In 2006 Charles completed a Masters of Fine Arts at RMIT University in Melbourne, during which he pursued these themes and developed technical approaches to articulating them in his work. He has come to draw on a range of artist and natural materials in his paintings for symbolic purposes. For example, gold leaf is frequently employed, as it signifies his respect for his elders and traditional owners. Gold leaf also allows Charles to glorify the country he depicts, such as the Murray River that runs through Latje Latje country, with which he identifies very strongly. The artist has also rubbed his canvases in the earth “to appreciate the physical connection between the image and the land” (Charles, 2006:17), and he uses shellac and oil to bind the dust and grains to the work. Other natural materials such as ochres and charcoal also add texture to his paintings. Charles’ works are recognisable for their dramatic figurative and animal forms and their layered, scraped and glossy surfaces. They are often characterised by a well-defined figure/ground relationship, in which negative space forms a bold, semi-abstract component. In a number of works, Bett’s kitchen tablecloth, symbolised by printed decorative patterning, provides a subtle background.
Charles began exhibiting in significant group exhibitions from the mid-1990s, including the National Gallery of Victoria’s “Big Shots Exhibition – We-Iri-We-Homeborn” (1996), the “Art of Place” National Indigenous Heritage Awards exhibitions at Canberra’s Old Parliament House in 1996, 1998 (where he was highly commended in the Emerging Artist section) and 2000, and the touring exhibition “Native Title Business: Contemporary Aboriginal Art” (2002).

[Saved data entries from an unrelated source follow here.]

DFT results

Within r²SCAN+rVV10, La<sub>6</sub>P<sub>2</sub>SSe<sub>3</sub> in C2/m (remark: metallic, and in good metals electrons carry most of the heat) is found to have a B/G ratio of 1.82, a longitudinal sound velocity v<sub>L</sub> of 4.80 km/s, a v<sub>t</sub> of 2.70 km/s, a mean sound speed of 3.01 km/s, a Debye temperature of 297 K and a minimal lattice thermal conductivity (k<sub>min</sub>) of 0.62 W/(m K).

BaNiSn in C2/m was studied in DFT (r2SCAN) (remark: metallic, and in good metals electrons carry most of the heat), where its B/G ratio equals 1.53, its longitudinal sound velocity v<sub>L</sub> equals 3.03 km/s, its v<sub>t</sub> equals 1.79 km/s, its mean sound speed equals 1.99 km/s, its Debye temperature equals 195 K and its minimal lattice thermal conductivity (k<sub>min</sub>) equals 0.40 W/(m K).

Ba<sub>6</sub>Sr in R-3m was studied in DFT (r2SCAN) (remark: metallic, and in good metals electrons carry most of the heat), where its B/G ratio equals 1.38, its longitudinal sound velocity v<sub>L</sub> equals 2.29 km/s, its v<sub>t</sub> equals 1.39 km/s, its mean sound speed equals 1.54 km/s, its Debye temperature equals 114 K and its minimal lattice thermal conductivity (k<sub>min</sub>) equals 0.18 W/(m K).

Ca2LaBiO6 in P21/c was studied in DFT (r2SCAN), where its B/G ratio equals 2.09, its longitudinal sound velocity v<sub>L</sub> equals 5.70 km/s, its v<sub>t</sub> equals 3.08 km/s, its mean sound speed equals 3.44 km/s, its Debye temperature equals 417 K and its minimal lattice thermal conductivity (k<sub>min</sub>) equals 1.1 W/(m K).

Ga<sub>3</sub>Mg<sub>6</sub>Sr<sub>2</sub> in P-62m was studied in DFT (r2SCAN) (remark: metallic, and in good metals electrons carry most of the heat), where its B/G ratio equals 1.92, its longitudinal sound velocity v<sub>L</sub> equals 4.50 km/s, its v<sub>t</sub> equals 2.50 km/s, its mean sound speed equals 2.78 km/s, its Debye temperature equals 280 K and its minimal lattice thermal conductivity (k<sub>min</sub>) equals 0.60 W/(m K).

BaBiPd in P6<sub>3</sub>/mmc was studied in r²SCAN+rVV10, where its B/G ratio equals 2.84, its longitudinal sound velocity v<sub>L</sub> equals 3.06 km/s, its v<sub>t</sub> equals 1.50 km/s, its mean sound speed equals 1.68 km/s, its Debye temperature equals 159 K and its minimal lattice thermal conductivity (k<sub>min</sub>) equals 0.34 W/(m K).

Rh<sub>12</sub>Si<sub>7</sub>Y<sub>2</sub> in P-3 was studied in DFT (r2SCAN) (remark: metallic, and in good metals electrons carry most of the heat), where its B/G ratio equals 2.20, its longitudinal sound velocity v<sub>L</sub> equals 6.20 km/s, its v<sub>t</sub> equals 3.30 km/s, its mean sound speed equals 3.69 km/s, its Debye temperature equals 448 K and its minimal lattice thermal conductivity (k<sub>min</sub>) equals 1.2 W/(m K).

Within r²SCAN+U, AlMo<sub>3</sub>O<sub>14</sub>Sr<sub>6</sub> in C2 is found to have a B/G ratio of 1.95, a longitudinal sound velocity v<sub>L</sub> of 6.67 km/s, a v<sub>t</sub> of 3.68 km/s, a mean sound speed of 4.10 km/s, a Debye temperature of 516 K and a minimal lattice thermal conductivity (k<sub>min</sub>) of 1.4 W/(m K).

Within DFT (r2SCAN), Pt<sub>4</sub>Si<sub>3</sub>Y<sub>2</sub>Zn in P-4m2 (remark: metallic, and in good metals electrons carry most of the heat) is found to have a B/G ratio of 4.69, a longitudinal sound velocity v<sub>L</sub> of 4.40 km/s, a v<sub>t</sub> of 1.79 km/s, a mean sound speed of 2.03 km/s, a Debye temperature of 233 K and a minimal lattice thermal conductivity (k<sub>min</sub>) of 0.66 W/(m K).

Within DFT (r2SCAN), AgCu<sub>4</sub>Mg in F-43m (remark: metallic, and in good metals electrons carry most of the heat) is found to have a B/G ratio of 2.56, a longitudinal sound velocity v<sub>L</sub> of 4.81 km/s, a v<sub>t</sub> of 2.44 km/s, a mean sound speed of 2.73 km/s, a Debye temperature of 340 K and a minimal lattice thermal conductivity (k<sub>min</sub>) of 0.94 W/(m K).

GeNiTa in Pnma was studied in DFT (r2SCAN) (remark: metallic, and in good metals electrons carry most of the heat), where its B/G ratio equals 2.63, its longitudinal sound velocity v<sub>L</sub> equals 5.16 km/s, its v<sub>t</sub> equals 2.59 km/s, its mean sound speed equals 2.91 km/s, its Debye temperature equals 359 K and its minimal lattice thermal conductivity (k<sub>min</sub>) equals 0.99 W/(m K).

CuPdPtTi in I-4m2 was studied in DFT (r2SCAN) (remark: metallic, and in good metals electrons carry most of the heat), where its B/G ratio equals 2.40, its longitudinal sound velocity v<sub>L</sub> equals 5.15 km/s, its v<sub>t</sub> equals 2.66 km/s, its mean sound speed equals 2.98 km/s, its Debye temperature equals 367 K and its minimal lattice thermal conductivity (k<sub>min</sub>) equals 1.0 W/(m K).

Within DFT (r2SCAN), MgMnMo<sub>2</sub>N<sub>4</sub> in P2/c is found to have a B/G ratio of 1.69, a longitudinal sound velocity v<sub>L</sub> of 8.17 km/s, a v<sub>t</sub> of 4.70 km/s, a mean sound speed of 5.22 km/s, a Debye temperature of 723 K and a minimal lattice thermal conductivity (k<sub>min</sub>) of 2.1 W/(m K).

Within DFT (r2SCAN), TaNb10 in C2/m (remark: metallic, and in good metals electrons carry most of the heat) is found to have a B/G ratio of 6.39, a longitudinal sound velocity v<sub>L</sub> of 4.80 km/s, a v<sub>t</sub> of 1.73 km/s, a mean sound speed of 1.96 km/s, a Debye temperature of 223 K and a minimal lattice thermal conductivity (k<sub>min</sub>) of 0.67 W/(m K).

Within DFT (r2SCAN), LiO<sub>6</sub>Sr<sub>3</sub>Ta in R-3c is found to have a B/G ratio of 1.92, a longitudinal sound velocity v<sub>L</sub> of 5.43 km/s, a v<sub>t</sub> of 3.01 km/s, a mean sound speed of 3.36 km/s, a Debye temperature of 414 K and a minimal lattice thermal conductivity (k<sub>min</sub>) of 1.1 W/(m K).

AuF<sub>6</sub>Ir in P-1 was studied in DFT (r2SCAN), where its B/G ratio equals 2.74, its longitudinal sound velocity v<sub>L</sub> equals 2.44 km/s, its v<sub>t</sub> equals 1.21 km/s, its mean sound speed equals 1.36 km/s, its Debye temperature equals 167 K and its minimal lattice thermal conductivity (k<sub>min</sub>) equals 0.46 W/(m K).

Within DFT (r2SCAN), Li<sub>8</sub>O<sub>6</sub>Ta in P-1 is found to have a B/G ratio of 1.64, a longitudinal sound velocity v<sub>L</sub> of 6.72 km/s, a v<sub>t</sub> of 3.90 km/s, a mean sound speed of 4.33 km/s, a Debye temperature of 628 K and a minimal lattice thermal conductivity (k<sub>min</sub>) of 1.9 W/(m K).

Within DFT (r2SCAN), EuIrSi<sub>3</sub> in I4mm (remark: metallic, and in good metals electrons carry most of the heat) is found to have a B/G ratio of 1.86, a longitudinal sound velocity v<sub>L</sub> of 5.09 km/s, a v<sub>t</sub> of 2.85 km/s, a mean sound speed of 3.17 km/s, a Debye temperature of 362 K and a minimal lattice thermal conductivity (k<sub>min</sub>) of 0.89 W/(m K).

Within r²SCAN+rVV10, BaCdS<sub>2</sub> in Pnma is found to have a B/G ratio of 2.04, a longitudinal sound velocity v<sub>L</sub> of 3.98 km/s, a v<sub>t</sub> of 2.17 km/s, a mean sound speed of 2.42 km/s, a Debye temperature of 242 K and a minimal lattice thermal conductivity (k<sub>min</sub>) of 0.52 W/(m K).

Within r²SCAN+rVV10, F<sub>2</sub>NP in Cmc2<sub>1</sub> is found to have a B/G ratio of 2.18, a longitudinal sound velocity v<sub>L</sub> of 3.33 km/s, a v<sub>t</sub> of 1.78 km/s, a mean sound speed of 1.98 km/s, a Debye temperature of 250 K and a minimal lattice thermal conductivity (k<sub>min</sub>) of 0.69 W/(m K).

Ge<sub>4</sub>Pd<sub>4</sub>Zr<sub>3</sub> in Immm was studied in DFT (r2SCAN) (remark: metallic, and in good metals electrons carry most of the heat), where its B/G ratio equals 2.15, its longitudinal sound velocity v<sub>L</sub> equals 5.44 km/s, its v<sub>t</sub> equals 2.91 km/s, its mean sound speed equals 3.25 km/s, its Debye temperature equals 377 K and its minimal lattice thermal conductivity (k<sub>min</sub>) equals 0.95 W/(m K).

Within DFT (r2SCAN), Ga<sub>2</sub>La<sub>2</sub>NiPd<sub>3</sub> in P3m1 (remark: metallic, and in good metals electrons carry most of the heat) is found to have a B/G ratio of 2.87, a longitudinal sound velocity v<sub>L</sub> of 4.01 km/s, a v<sub>t</sub> of 1.96 km/s, a mean sound speed of 2.20 km/s, a Debye temperature of 241 K and a minimal lattice thermal conductivity (k<sub>min</sub>) of 0.60 W/(m K).

Within DFT (r2SCAN), Cu<sub>3</sub>STe<sub>3</sub>V in R3m is found to have a B/G ratio of 1.64, a longitudinal sound velocity v<sub>L</sub> of 3.49 km/s, a v<sub>t</sub> of 2.02 km/s, a mean sound speed of 2.24 km/s, a Debye temperature of 231 K and a minimal lattice thermal conductivity (k<sub>min</sub>) of 0.50 W/(m K).

Ba<sub>2</sub>C<sub>3</sub>Cs<sub>2</sub>O<sub>9</sub> in I2<sub>1</sub>3 was studied in DFT (r2SCAN), where its B/G ratio equals 2.68, its longitudinal sound velocity v<sub>L</sub> equals 3.78 km/s, its v<sub>t</sub> equals 1.89 km/s, its mean sound speed equals 2.12 km/s, its Debye temperature equals 243 K and its minimal lattice thermal conductivity (k<sub>min</sub>) equals 0.63 W/(m K).

alpha-Ge<sub>3</sub>N<sub>4</sub> was studied in DFT (r2SCAN), where its B/G ratio equals 1.87, its longitudinal sound velocity v<sub>L</sub> equals 7.79 km/s, its v<sub>t</sub> equals 4.35 km/s, its mean sound speed equals 4.85 km/s, its Debye temperature equals 623 K and its minimal lattice thermal conductivity (k<sub>min</sub>) equals 1.7 W/(m K).

Ag<sub>4</sub>GaY<sub>5</sub> in P4/mmm was studied in DFT (r2SCAN) (remark: metallic, and in good metals electrons carry most of the heat), where its B/G ratio equals 2.27, its longitudinal sound velocity v<sub>L</sub> equals 4.15 km/s, its v<sub>t</sub> equals 2.19 km/s, its mean sound speed equals 2.44 km/s, its Debye temperature equals 254 K and its minimal lattice thermal conductivity (k<sub>min</sub>) equals 0.58 W/(m K).

Within DFT (r2SCAN), O<sub>7</sub>RuSr<sub>3</sub>Ti in I4mm (remark: metallic, and in good metals electrons carry most of the heat) is found to have a B/G ratio of 1.77, a longitudinal sound velocity v<sub>L</sub> of 7.04 km/s, a v<sub>t</sub> of 4.00 km/s, a mean sound speed of 4.44 km/s, a Debye temperature of 563 K and a minimal lattice thermal conductivity (k<sub>min</sub>) of 1.5 W/(m K).

Ag<sub>5</sub>Pd<sub>3</sub> in Cmmm was studied in DFT (r2SCAN) (remark: metallic, and in good metals electrons carry most of the heat), where its B/G ratio equals 3.44, its longitudinal sound velocity v<sub>L</sub> equals 4.06 km/s, its v<sub>t</sub> equals 1.86 km/s, its mean sound speed equals 2.09 km/s, its Debye temperature equals 246 K and its minimal lattice thermal conductivity (k<sub>min</sub>) equals 0.67 W/(m K).

Within DFT (r2SCAN), Sr3PdSn3 in C2/m (remark: metallic, and in good metals electrons carry most of the heat) is found to have a B/G ratio of 1.77, a longitudinal sound velocity v<sub>L</sub> of 3.72 km/s, a v<sub>t</sub> of 2.11 km/s, a mean sound speed of 2.35 km/s, a Debye temperature of 223 K and a minimal lattice thermal conductivity (k<sub>min</sub>) of 0.45 W/(m K).

Pt<sub>5</sub>SiTi in P4/mmm was studied in DFT (r2SCAN) (remark: metallic, and in good metals electrons carry most of the heat), where its B/G ratio equals 2.37, its longitudinal sound velocity v<sub>L</sub> equals 4.84 km/s, its v<sub>t</sub> equals 2.52 km/s, its mean sound speed equals 2.82 km/s, its Debye temperature equals 338 K and its minimal lattice thermal conductivity (k<sub>min</sub>) equals 0.89 W/(m K).

Fe<sub>3</sub>Ir<sub>2</sub>Rh in Cmmm was studied in DFT (r2SCAN) (remark: metallic, and in good metals electrons carry most of the heat), where its B/G ratio equals 2.61, its longitudinal sound velocity v<sub>L</sub> equals 5.20 km/s, its v<sub>t</sub> equals 2.62 km/s, its mean sound speed equals 2.93 km/s, its Debye temperature equals 369 K and its minimal lattice thermal conductivity (k<sub>min</sub>) equals 1.0 W/(m K).

Au<sub>3</sub>BaGe in P4/nmm was studied in DFT (r2SCAN) (remark: metallic, and in good metals electrons carry most of the heat), where its B/G ratio equals 3.27, its longitudinal sound velocity v<sub>L</sub> equals 3.02 km/s, its v<sub>t</sub> equals 1.41 km/s, its mean sound speed equals 1.59 km/s, its Debye temperature equals 165 K and its minimal lattice thermal conductivity (k<sub>min</sub>) equals 0.40 W/(m K).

In 2000 he held his first solo exhibition “Nana Bett and Me” at Melbourne’s Alcaston Gallery and that same year Charles also established his own dance group, The Black Crow Dancers, which toured Singapore, Hong Kong and Sri Lanka. As a young child he was a member of the Latje-Latje Dance Group in Mildura, and alongside painting, dance remains a crucial creative outlet for the artist. Since 2000, Charles has held several solo exhibitions, including “City style, Country Youth” at the Bunjilaka Aboriginal Cultural Centre at the Melbourne Museum in Carlton (2005), “Mungo Stories” at Australia Dreaming Art, Melbourne (2006), and most recently, “Elders Place”, at the Prahran Town Hall in Melbourne in 2007. The 'Elders Place’ series pays homage to his great-grandparents, Betty and Ron. The works exemplify the artist’s treatment of painting as an expression of, and extension of, family togetherness and sharing, honouring the spirit of his formative experiences drawing at the kitchen table. The work Nan and Pop’s Campfire Kitchen – Pumpkin Stew from this series is in the collection of the National Gallery of Victoria, having won the NGV Acquisitive Prize at the Victorian Indigenous Art Awards, 2007. In 2008 Charles was a finalist for the Telstra National Aboriginal and Torres Strait Islander Art Award. Charles’ work is also in the collection of the La Trobe University (as a result of having won the 1997 Colin Barrie Acquisition Scholarship), the Koorie Heritage Trust, and Museum Victoria.